GPUs on Quest#

GPUs are important hardware that can enable significant performance improvement in everything from ML and AI to computational simulations and traditional calculations. The demand for GPUs is continuously growing in almost every sector.

When using GPU resources in a high-performance computing environment, it’s important to understand that wait times may be longer due to the resource demand. It’s also important to ensure that your code is using the GPUs as expected.

This guide provides information on how you can leverage the GPU resources that are available to you in our systems.

Attention

For technical details on the available GPUs in the General Access partitions, please see Quest Storage and Compute Resources.

Note

NVIDIA driver version 570.86.15 is installed on all Quest GPU nodes which is compatible with applications built with CUDA Toolkit 12.8 or earlier.

Requesting General Access GPUs#

A common use case for researchers is the need to submit batch jobs to GPUs. The guide below provides the process to submit a simple GPU enabled batch job to the gengpu partition.

Jobs on the General Access GPU nodes can run for a maximum of 48 hours. To submit jobs to General Access GPU nodes, set the --partition to gengpu and set the --gres option to the number of GPU cards required.
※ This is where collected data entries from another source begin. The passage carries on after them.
Relaxed structures: Ca3MgPd8

In Ca3MgPd8, one Ca atom in 12 (next to 3 Ca, 1 Mg and 12 Pd) was replaced by Ti, Cd or Hf. All runs used one cell of 48 atoms, in which the atoms and the lattice relaxed.

Ca3MgPd8 (R3m), relaxed in r2SCAN:
{"group": "R3m", "cell": {"a": 5.376, "c": 26.36}, "sites": [["Ca", "3a", 0, 0, 0.4935], ["Ca", "3a", 0, 0, 0.8727], ["Ca", "3a", 0, 0, 0.9998], ["Mg", "3a", 0, 0, 0.3703], ["Pd", "3a", 0, 0, 0.1847], ["Pd", "3a", 0, 0, 0.685], ["Pd", "9b", 0.0019, 0.501, 0.9359], ["Pd", "9b", 0.1671, 0.3341, 0.7669]]}

Ca3MgPd8 (R3m), relaxed in PBEsol:
{"group": "R3m", "cell": {"a": 5.337, "c": 26.161}, "sites": [["Ca", "3a", 0, 0, 0.4941], ["Ca", "3a", 0, 0, 0.8726], ["Ca", "3a", 0, 0, 0.9994], ["Mg", "3a", 0, 0, 0.3708], ["Pd", "3a", 0, 0, 0.1846], ["Pd", "3a", 0, 0, 0.6849], ["Pd", "9b", 0.0019, 0.5009, 0.9358], ["Pd", "9b", 0.1671, 0.3342, 0.7669]]}

Ti substituting for Ca (next to 3 Ca, 1 Mg and 12 Pd) in Ca3MgPd8 (R3m), 1 in 12, spin-polarized, relaxed in r2SCAN:
{"group": "R3m", "cell": {"a": 10.717, "c": 26.414}, "sites": [["Ca", "3a", 0, 0, 0.3731], ["Ca", "3a", 0, 0, 0.4997], ["Ca", "9b", 0.1674, 0.3348, 0.8337], ["Ca", "9b", 0.168, 0.336, 0.3277], ["Ca", "9b", 0.1751, 0.3502, 0.7058], ["Mg", "3a", 0, 0, 0.8614], ["Mg", "9b", 0.1667, 0.3335, 0.2041], ["Pd", "3a", 0, 0, 0.1887], ["Pd", "3a", 0, 0, 0.6846], ["Pd", "9b", 0.0112, 0.5056, 0.6857], ["Pd", "9b", 0.0835, 0.167, 0.6], ["Pd", "9b", 0.0838, 0.1676, 0.1063], ["Pd", "9b", 0.1661, 0.0831, 0.7684], ["Pd", "9b", 0.1667, 0.3335, 0.5183], ["Pd", "9b", 0.1688, 0.0844, 0.2694], ["Pd", "18c", 0.0839, 0.4163, 0.1024], ["Pd", "18c", 0.0878, 0.4208, 0.6011], ["Ti", "3a", 0, 0, 0.9701]]}

Ti substituting for Ca (next to 3 Ca, 1 Mg and 12 Pd) in Ca3MgPd8 (R3m), 1 in 12, spin-polarized, relaxed in PBEsol:
{"group": "R3m", "cell": {"a": 10.629, "c": 26.182}, "sites": [["Ca", "3a", 0, 0, 0.3728], ["Ca", "3a", 0, 0, 0.4994], ["Ca", "9b", 0.1671, 0.3341, 0.8332], ["Ca", "9b", 0.1674, 0.3348, 0.3278], ["Ca", "9b", 0.1721, 0.3442, 0.7058], ["Mg", "3a", 0, 0, 0.8662], ["Mg", "9b", 0.1668, 0.3335, 0.2043], ["Pd", "3a", 0, 0, 0.1875], ["Pd", "3a", 0, 0, 0.6849], ["Pd", "9b", 0.0017, 0.5008, 0.1848], ["Pd", "9b", 0.0124, 0.5062, 0.6851], ["Pd", "9b", 0.0833, 0.1666, 0.1044], ["Pd", "9b", 0.0834, 0.1668, 0.6004], ["Pd", "9b", 0.166, 0.083, 0.7689], ["Pd", "9b", 0.1688, 0.0844, 0.2689], ["Pd", "18c", 0.0838, 0.416, 0.1019], ["Pd", "18c", 0.0893, 0.4221, 0.601], ["Ti", "3a", 0, 0, 0.9779]]}

Cd substituting for Ca (next to 3 Ca, 1 Mg and 12 Pd) in Ca3MgPd8 (R3m), 1 in 12, relaxed in r2SCAN:
{"group": "R3m", "cell": {"a": 10.732, "c": 26.315}, "sites": [["Ca", "3a", 0, 0, 0.3723], ["Ca", "3a", 0, 0, 0.4998], ["Ca", "9b", 0.0034, 0.5017, 0.4992], ["Ca", "9b", 0.1674, 0.3348, 0.3273], ["Ca", "9b", 0.173, 0.3459, 0.7045], ["Cd", "3a", 0, 0, 0.9928], ["Mg", "3a", 0, 0, 0.8794], ["Mg", "9b", 0.0036, 0.5018, 0.8703], ["Pd", "3a", 0, 0, 0.1853], ["Pd", "3a", 0, 0, 0.6843], ["Pd", "9b", 0.0019, 0.501, 0.6846], ["Pd", "9b", 0.0832, 0.1665, 0.5999], ["Pd", "9b", 0.0836, 0.1671, 0.1027], ["Pd", "9b", 0.1658, 0.0829, 0.7683], ["Pd", "9b", 0.1669, 0.3338, 0.518], ["Pd", "9b", 0.167, 0.0835, 0.2668], ["Pd", "18c", 0.0004, 0.2483, 0.9338], ["Pd", "18c", 0.084, 0.4166, 0.1025]]}

Cd substituting for Ca (next to 3 Ca, 1 Mg and 12 Pd) in Ca3MgPd8 (R3m), 1 in 12, relaxed in PBEsol:
{"group": "R3m", "cell": {"a": 10.655, "c": 26.11}, "sites": [["Ca", "3a", 0, 0, 0.3722], ["Ca", "3a", 0, 0, 0.4994], ["Ca", "9b", 0.0024, 0.5012, 0.4989], ["Ca", "9b", 0.1672, 0.3345, 0.3279], ["Ca", "9b", 0.1725, 0.3449, 0.7045], ["Cd", "3a", 0, 0, 0.9929], ["Mg", "3a", 0, 0, 0.8779], ["Mg", "9b", 0.0026, 0.5013, 0.8708], ["Pd", "3a", 0, 0, 0.1851], ["Pd", "3a", 0, 0, 0.6845], ["Pd", "9b", 0.0001, 0.5, 0.1847], ["Pd", "9b", 0.002, 0.501, 0.6846], ["Pd", "9b", 0.0832, 0.1664, 0.6001], ["Pd", "9b", 0.0835, 0.1669, 0.1022], ["Pd", "9b", 0.1658, 0.0829, 0.7686], ["Pd", "9b", 0.1671, 0.0835, 0.2668], ["Pd", "18c", 0.0003, 0.2482, 0.9338], ["Pd", "18c", 0.0839, 0.4165, 0.1024]]}

Hf substituting for Ca (next to 3 Ca, 1 Mg and 12 Pd) in Ca3MgPd8 (R3m), 1 in 12, relaxed in r2SCAN:
{"group": "R3m", "cell": {"a": 10.726, "c": 26.346}, "sites": [["Ca", "3a", 0, 0, 0.8728], ["Ca", "3a", 0, 0, 0.9999], ["Ca", "9b", 0.1668, 0.3336, 0.8264], ["Ca", "9b", 0.1672, 0.3344, 0.3335], ["Ca", "9b", 0.1676, 0.3352, 0.2066], ["Hf", "3a", 0, 0, 0.4848], ["Mg", "3a", 0, 0, 0.3665], ["Mg", "9b", 0.1671, 0.3342, 0.7028], ["Pd", "3a", 0, 0, 0.1853], ["Pd", "3a", 0, 0, 0.6859], ["Pd", "9b", 0.0023, 0.5011, 0.6853], ["Pd", "9b", 0.0102, 0.5051, 0.1849], ["Pd", "9b", 0.0828, 0.1655, 0.6019], ["Pd", "9b", 0.0834, 0.1668, 0.1008], ["Pd", "9b", 0.166, 0.083, 0.2697], ["Pd", "9b", 0.1686, 0.0843, 0.7677], ["Pd", "18c", 0.0839, 0.4159, 0.6023], ["Pd", "18c", 0.09, 0.4226, 0.1015]]}

Hf substituting for Ca (next to 3 Ca, 1 Mg and 12 Pd) in Ca3MgPd8 (R3m), 1 in 12, relaxed in PBEsol:
{"group": "R3m", "cell": {"a": 10.648, "c": 26.124}, "sites": [["Ca", "3a", 0, 0, 0.3727], ["Ca", "3a", 0, 0, 0.4997], ["Ca", "9b", 0.0002, 0.5001, 0.3731], ["Ca", "9b", 0.0004, 0.5002, 0.9937], ["Ca", "9b", 0.1671, 0.3342, 0.8331], ["Hf", "3a", 0, 0, 0.9881], ["Mg", "3a", 0, 0, 0.8684], ["Mg", "9b", 0.1671, 0.3342, 0.2036], ["Pd", "3a", 0, 0, 0.1845], ["Pd", "3a", 0, 0, 0.6852], ["Pd", "9b", 0.0012, 0.5006, 0.1854], ["Pd", "9b", 0.0057, 0.5028, 0.6847], ["Pd", "9b", 0.0826, 0.1652, 0.1001], ["Pd", "9b", 0.0834, 0.1668, 0.6007], ["Pd", "9b", 0.166, 0.083, 0.7696], ["Pd", "9b", 0.1684, 0.0842, 0.2667], ["Pd", "18c", 0.0838, 0.4158, 0.1025], ["Pd", "18c", 0.0898, 0.4225, 0.6018]]}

Example batch job submission script header:

#!/bin/bash
#SBATCH --account=<account>  ## Required: your Slurm account name, i.e. eXXXX, pXXXX or bXXXX
#SBATCH --partition=<partition> ## Required: buyin, short, normal, long, gengpu, genhimem, etc.
#SBATCH --time=<HH:MM:SS>       ## Required: How long will the job need to run?  Limits vary by partition
#SBATCH --gres=gpu:1            ## Required: How long will the job need to run?  Limits vary by partition
#SBATCH --nodes=<#>             ## How many computers/nodes do you need? Usually 1
#SBATCH --ntasks=<#>            ## How many CPUs or processors do you need? (default value 1)
#SBATCH --mem=<#G>              ## How much RAM do you need per computer/node? G = gigabytes
#SBATCH --job-name=<name>       ## Used to identify the job

# clear your environment
module purge

# load any modules needed
module load matlab/r2023b

# List the Avaulable GPU Devices
matlab -batch 'gpuDeviceTable'

The specific type of GPU card can also be specified with the --gres option. For example, to request one A100 GPU card, use --gres=gpu:a100:1. To schedule an H100 card, change the option to --gres=gpu:h100:1. It can be important to reference the type of GPU as the memory and capabilities may differ by model. It can sometimes be beneficial to go for the older models due to availability even if their performance may not be as cutting-edge as the newer capabilities.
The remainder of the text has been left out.